Security gain from NAT
jeffm at iglou.com
Tue Jun 5 12:13:24 UTC 2007
David Schwartz wrote:
>> Just because it's behind NAT, does not mean it's unreahcable from the
> Okay, so exactly how many times do you think we have to say in this thread
> that by "NAT/PAT", we mean NAT/PAT as typically implemented in the very
> cheapest routers in their default configuration?
And my $50 Linksys has a "DMZ host" configuration item, as well as
configurable port range forwarding entries.
1: "Gee, I want to run this p2p app, and it doesn't work."
2: "Go to http://192.168.1.1 and enter 192.168.1.100 into the DMZ Host"
1: "Great, it works now!"
>> I can do the same without NAT/PAT. Period. The benefits are from
>> "disallow new inbound by default", *not* address muxing.
> That you can do something without NAT/PAT tells you nothing about what
> NAT/PAT does. Why state an uncontested unrelated point nobody disagrees with
> when there is an actual live disagreement about what security NAT/PAT does
> or doesn't provide? (Hint: NAT/PAT, as discussed here, includes "disallow
> new inbound by default").
Because it was stated the NAT/PAT provides security, and it doesn't.

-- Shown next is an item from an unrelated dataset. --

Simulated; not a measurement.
{"formula": "CaYSb", "space_group": "I4/mmm", "property": "Mössbauer parameters", "of": {"nucleus": "121Sb"}, "method": {"name": "r²SCAN+rVV10", "program": "dft", "known_error": "In our tests its isomer shifts missed 16 measured ones by 0.5 mm/s on average, and its quadrupole couplings missed 83 measured ones of various elements, three of them Sb's, by 10% in the median."}, "notes": ["The parameters are for atoms at rest. Velocities are for the γ ray of 37.13 keV. The coupling is eQVzz, for the ground level's tabulated quadrupole moment Q of −543 mb (Stone, IAEA, INDC(NDS)-0833, 2021).", "The hyperfine field rests on the calculated magnetic order, leaves out its orbital and dipolar parts, and isn't given as a value. At Sb in Pd₂MnSb it was 15% too large (Phys. Rev. C 13, OSTI 7362589).", "The isomer shift is against InSb, from the density at the nucleus by a straight line that is fitted to the measured shifts of 16 sites. In our tests that line put InSb itself at +0.47 mm/s, and not at zero. How well it ranks similar crystals hasn't been tested.", "Spin–orbit coupling is left out, which can move the gradients at and beside Sb. In our tests it moved some heavy elements' by next to nothing, and Bi's in Bi₂Se₃ by over half.", "The gradients are those of the magnetic state, whose order, uneven filling of the orbitals or slight distortion can give a site a gradient or an asymmetry that the structure's symmetry forbids."], "caution": "The crystal's structure or ground state is in some doubt; see the notes after the results.", "values": {"sites": {"Sb": {"isomer_shift_mm_per_s": 1.87, "quadrupole_coupling_mm_per_s": 0.63, "Vzz_1e21_V_per_m2": -1.44, "asymmetry": 0, "Vzz_axis": "along c (towards a neighbouring Y)", "contact_hyperfine_field_T": null}}}, "structure": {"cell": {"a": 4.513, "c": 16.877}, "sites": [["Ca", "4c", 0, 0.5, 0], ["Y", "4e", 0, 0, 0.1804], ["Sb", "4e", 0, 0, 0.3624]], "relaxed_in": "r²SCAN+rVV10", "starting_structure": "a calculated one from the Alexandria database"}, "ground_state": {"method": "r²SCAN+rVV10", "program": "dft", "energy_above_hull_meV_per_atom": 78, "magnetic_order": "ferromagnetic", "kind_of_order_is_decided_in_this_method": false}, "notes_on_the_results": {"notes": ["At Sb the calculation gives a contact hyperfine field of −4.2 T, counted as positive along the crystal's net spin moment.", "By Löwdin's projections, Sb's valence shell holds 1.51 s and 4.04 p electrons, of which the p orbital along the axis of Vzz holds 1.36 electrons, and the two across it 1.34 each on average. These counts move charge from anions to cations, so they compare only between sites with like neighbours, and to about 0.03 electron. In our tests an imbalance of under 0.2 electron followed the gradient poorly. In a few test crystals an s electron was worth about −19 mm/s of shift, and a p electron +1.", "The remaining notes are on the crystal's structure and ground state.", "DFT often gives a metal weak moments that the real one lacks, so this one's may not be real."]}, "run_times": {"this_property": ["r²SCAN+rVV10 single point with electric field gradients, 2 runs (6 atoms, spin-polarised): 23 s (1,125 k-points) and 37 s (2,352 k-points) on 16 vCPUs (AMD EPYC).", "r²SCAN+rVV10 single point (6 atoms, 512 k-points, spin-polarised): 48 s on 4 vCPUs (AMD EPYC).", "Together these used 19 vCPU-minutes."]}}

The DMZ host above is still NAT'ed (and the configurable port forwarding
ranges are still PAT'ed), but the security "provided by NAT" just went
out the window.
>> Which means that -- tada! -- NAT/PAT isn't giving you anything that the
>> stateful inspection firewall isn't.
> That's wonderful, but that's not even remotely respondive to what I'm
> saying. I'm responding to Owen's claim that NAT/PAT doesn't provide any
> security, not that it doesn't provide you any security that a stateful
> inspection firewall doesn't or can't.
But it is correct. Just mangling the addresses in the headers doesn't
actually stop anything from getting through, it just means it gets
through mangled. The security comes from SI and dropping packets that
don't have an active session established from inside, or related.
>> In order to make (dynamic) NAT work you need to implement SI- that's what
>> protects you. What does NAT get you above and beyond the SI you have
>> already imeplmented?
> What does a car get you above and beyond the engine, transmission, starter,
> and so on? It gets you all those things in one convenient package that you
> just buy, start, and drive. NAT provides all the advantages its component
> parts provide. Really.
And in IPv6-land, it will be trivial to build consumer level IPv6
firewalls that has a default of dropping everything inbound, which is
what the SI of a dynamic NAT gives you. Exactly the same level of
security and a whole lot less breakage.
"They that can give up essential liberty to obtain a
little temporary safety deserve neither liberty nor safety."